(Source extract begins)
Starting TF Serving

The following uses installation user HwHiAiUser as an example to describe how to start TF Serving. Replace it with the actual username. Ensure that the installation user has the read, or read and write permissions on the paths described in this document.

Create the tf_serving_test folder in the installation user directory, create the config.cfg file in the folder, and add the following content to the file. For details about the fields, see Session Configuration.

platform_configs {
key: "tensorflow"
  value {
    source_adapter_config {
      [type.googleapis.com/tensorflow.serving.SavedModelBundleSourceAdapterConfig] {
        legacy_config {
          session_config {
            graph_options {
              rewrite_options {
                custom_optimizers {
                  name: "NpuOptimizer"
                  parameter_map: {
                    key: "use_off_line"
                    value: {
                      b: true
                    }
                  }
                  parameter_map: {
                    key: "mix_compile_mode"
(Source extract ends)
- **Things to do**:
1: Check statements (a), (b) and (c) against the TF Serving startup text, answering yes or no for each according to whether it agrees, and quote the deciding words exactly.
(a) The config.cfg file goes inside the tf_serving_test folder.
(b) The username HwHiAiUser has to be kept unchanged.
(c) The value of use_off_line is set to false.
2: List, in order of appearance, every quoted string that follows "key:" in the TF Serving startup text.
(Dataset content begins)
["Ba", "8f", 0, 0.1452, 0.5222], ["Mn", "4a", 0, 0, 0], ["Mn", "8f", 0, 0.121, 0.0928], ["Mn", "8f", 0, 0.2543, 0.6885], ["O", "8e", 0.25, 0.2399, 0.25], ["O", "8f", 0, 0.0891, 0.1841], ["O", "8f", 0, 0.1169, 0.684], ["O", "8f", 0, 0.1451, 0.9984], ["O", "16g", 0.2164, 0.2241, 0.1151], ["O", "16g", 0.2232, 0.0183, 0.069]], "relaxed_in": "r²SCAN+U (U = 1.7 eV on Mn)", "starting_structure": "a measured one from the Crystallography Open Database"}, "ground_state": {"method": "r²SCAN+U", "program": "dft", "energy_above_hull_meV_per_atom": 0, "magnetic_order": "antiferromagnetic"}, "notes_on_the_results": {"notes": ["The second strongest line, at 350 cm⁻¹, is 87% as strong as the strongest, so a small error could make them change places.", "The Born charges, as means over directions and each element's atoms, are 2.95 for Ba, 3.69 for Mn and −2.26 for O. A line's dipole needn't follow from the mean Born charges, since their principal values run from 2.16 to 3.64 for Ba, from 1.94 to 5.74 for Mn and from −5.34 to −1.24 for O.", "The remaining notes are on the crystal's structure and ground state.", "In rougher runs, whose k-points may differ, another magnetic order lies only 1.4 meV per Mn above the one that is given, and has a gap in r²SCAN+U that is about 0.3 eV narrower."]}, "run_times": {"this_property": ["r²SCAN+U finite-difference Γ-point phonons with their ground state (108 atoms, 12 k-points, spin-polarised): 2.6 h on 16 vCPUs (Intel Xeon).", "r²SCAN+U single point with Berry-phase polarisation, 50 runs (108 atoms, 30 k-points, spin-polarised): 2.5 to 13 min each on 16 vCPUs, summing to 6.5 h.", "HSE06 single point (108 atoms, 4 k-points, spin-polarised): 9.0 min on 16 vCPUs (Intel Xeon).", "HSE06 DFPT permittivity and Born charges with their ground state (108 atoms, 4 k-points, further k-points of its own for the field's response, spin-polarised): 69 min on 32 vCPUs (Intel Xeon).", "Together these used 184 vCPU-hours."]}}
(Dataset content ends)
- **Answer set**:
1:
(a) Yes: "create the config.cfg file in the folder"
(b) No: "Replace it with the actual username."
(c) No: "b: true"

2:
- "tensorflow"
- "use_off_line"
- "mix_compile_mode"